Introduce pod startup SLI for stateful pods.

author: wojtekt <wojtekt@google.com> 2019-02-07 15:47:24 +0100
committer: wojtekt <wojtekt@google.com> 2019-02-28 13:18:27 +0100
commit: ab1edf266bc74962bfa49c57c331d9d30acfbf31 (patch)
tree: 7f5da22ed0d9ee989d4424c3f18ddb2980f160e9 /sig-scalability/slos
parent: 29e5d97ccc6510b02b07718571cd7bf9bef3cbad (diff)

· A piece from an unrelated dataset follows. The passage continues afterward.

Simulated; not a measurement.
{"formula": "K5TeO6", "space_group": "C2/m", "property": "electric field gradients and quadrupole couplings", "method": {"name": "r²SCAN", "program": "dft", "known_error": "In our tests on 74 crystals, none a known magnet or with a U, 83 quadrupole couplings lay typically 10% from the measured ones, but small ones can be far off, and in four salts with nearly degenerate d orbitals Fe's Mössbauer splittings were mostly 1.6 to 3 times too large."}, "notes": ["The gradients are for atoms at rest. Vzz is the tensor's principal value of largest size. A coupling is the size of eQVzz/h, for the isotope's tabulated quadrupole moment Q (Stone, IAEA, INDC(NDS)-0833, 2021). A site's number counts its element's sites in the structure's order.", "Spin–orbit coupling is left out, which can move the gradients at and beside Te. In our tests it moved some heavy elements' by next to nothing, and Bi's in Bi₂Se₃ by over half.", "The gradients are those of the magnetic state, whose order, uneven filling of the orbitals or slight distortion can give a site a gradient or an asymmetry that the structure's symmetry forbids. Where it makes a site's atoms differ, the largest is given. An NQR line leaves out the hyperfine field of that order, which would split it.", "The remaining notes are on the crystal's structure and ground state.", "Without a U, r²SCAN can turn an insulating oxide or halide with moments into a metal.", "r²SCAN can give a metal moments that are too large, or that the real one lacks, and can choose the wrong order."], "caution": "Some of these results are doubtful; see the notes after them.", "values": {"sites": {"K1": {"Vzz_1e21_V_per_m2": -8.42, "asymmetry": 0.41, "Vzz_axis": "at 32° to its shortest bond (to O)", "isotope": "39K", "quadrupole_coupling_size_MHz": 12.3, "highest_NQR_line_MHz": 6.31}, "K2": {"Vzz_1e21_V_per_m2": -4.16, "asymmetry": 0.5, "Vzz_axis": "at 24° to its shortest bond (to O)", "isotope": "39K", "quadrupole_coupling_size_MHz": 6.06, "highest_NQR_line_MHz": 3.16}, "K3": {"Vzz_1e21_V_per_m2": 5.06, "asymmetry": 0.04, "Vzz_axis": "at 66° to its shortest bond (to O)", "isotope": "39K", "quadrupole_coupling_size_MHz": 7.38, "highest_NQR_line_MHz": 3.69}, "Te": {"Vzz_1e21_V_per_m2": -0.59, "asymmetry": 0.5}, "O1": {"Vzz_1e21_V_per_m2": 8.99, "asymmetry": 0.92, "isotope": "17O", "quadrupole_coupling_size_MHz": 5.56, "highest_NQR_line_MHz": 1.49}, "O2": {"Vzz_1e21_V_per_m2": 9.75, "asymmetry": 0.26, "isotope": "17O", "quadrupole_coupling_size_MHz": 6.04, "highest_NQR_line_MHz": 1.79}}}, "structure": {"cell": {"a": 6.485, "b": 11.028, "c": 6.272, "beta": 111.16}, "sites": [["K", "2a", 0, 0, 0], ["K", "4g", 0, 0.3279, 0], ["K", "4h", 0, 0.1662, 0.5], ["Te", "2d", 0, 0.5, 0.5], ["O", "4i", 0.3205, 0, 0.6902], ["O", "8j", 0.1887, 0.3749, 0.6951]], "relaxed_in": "r²SCAN", "starting_structure": "a calculated one from the Alexandria database"}, "ground_state": {"method": "r²SCAN", "program": "dft", "energy_above_hull_meV_per_atom": 41, "magnetic_order": "ferromagnetic", "kind_of_order_is_decided_in_this_method": false}, "notes_on_the_results": {"notes": ["At Te, O1 and O2, a coarser mesh of k-points may change the gradient by up to a quarter, or by 0.04 × 10²¹ V/m² where it is small.", "Where the asymmetry is near 1, Vzz's sign and axis say little.", "The remaining notes are on the crystal's structure and ground state.", "The magnetic order is undecided, since the lowest states are too close to rank with confidence.", "The ground state's Fermi level lies about 0.1 eV below a gap of about 2.7 eV, with 1 hole between them for every 12 atoms."]}, "run_times": {"this_property": ["r²SCAN single point with electric field gradients, 2 runs (12 atoms, spin-polarised): 38 s (8×8×8 k-mesh) and 2.0 min (10×10×10 k-mesh) on 16 vCPUs."]}}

2 files changed, 38 insertions, 10 deletions
diff --git a/sig-scalability/slos/pod_startup_latency.md b/sig-scalability/slos/pod_startup_latency.md
index 7c52777e..84bde2fe 100644
--- a/sig-scalability/slos/pod_startup_latency.md
+++ b/sig-scalability/slos/pod_startup_latency.md
@@ -4,29 +4,48 @@
 
 | Status | SLI | SLO |
 | --- | --- | --- |
-| __Official__ | Startup latency of stateless<sup>[1](#footnote1)</sup> and schedulable<sup>[2](#footnote2)</sup> pods, excluding time to pull images and run init containers, measured from pod creation timestamp to when all its containers are reported as started and observed via watch, measured as 99th percentile over last 5 minutes | In default Kubernetes installation, 99th percentile per cluster-day <= 5s |
+| __Official__ | Startup latency of schedulable<sup>[1](#footnote1)</sup> stateless<sup>[2](#footnote2)</sup> pods, excluding time to pull images and run init containers, measured from pod creation timestamp to when all its containers are reported as started and observed via watch, measured as 99th percentile over last 5 minutes | In default Kubernetes installation, 99th percentile per cluster-day <= 5s |
+| __WIP__ | Startup latency of schedulable<sup>[1](#footnote1)</sup> stateful<sup>[3](#footnote3)</sup> pods, excluding time to pull images, run init containers, provision volumes (in delayed binding mode) and unmount/detach volumes (from previous pod if needed), measured from pod creation timestamp to when all its containers are reported as started and observed via watch, measured as 99th percentile over last 5 minutes | In default Kubernetes installation, 99th percentile per cluster-day <= X where X depends on storage provider |
 
-<a name="footnote1">[1\]</a>A `stateless pod` is defined as a pod that doesn't
+<a name="footnote1">[1\]</a>By schedulable pod we mean a pod that can be
+scheduled in the cluster without causing any preemption.
+
+<a name="footnote2">[2\]</a>A `stateless pod` is defined as a pod that doesn't
 mount volumes with sources other than secrets, config maps, downward API and
 empty dir.
 
-<a name="footnote2">[2\]</a>By schedulable pod we mean a pod that can be
-scheduled in the cluster without causing any preemption.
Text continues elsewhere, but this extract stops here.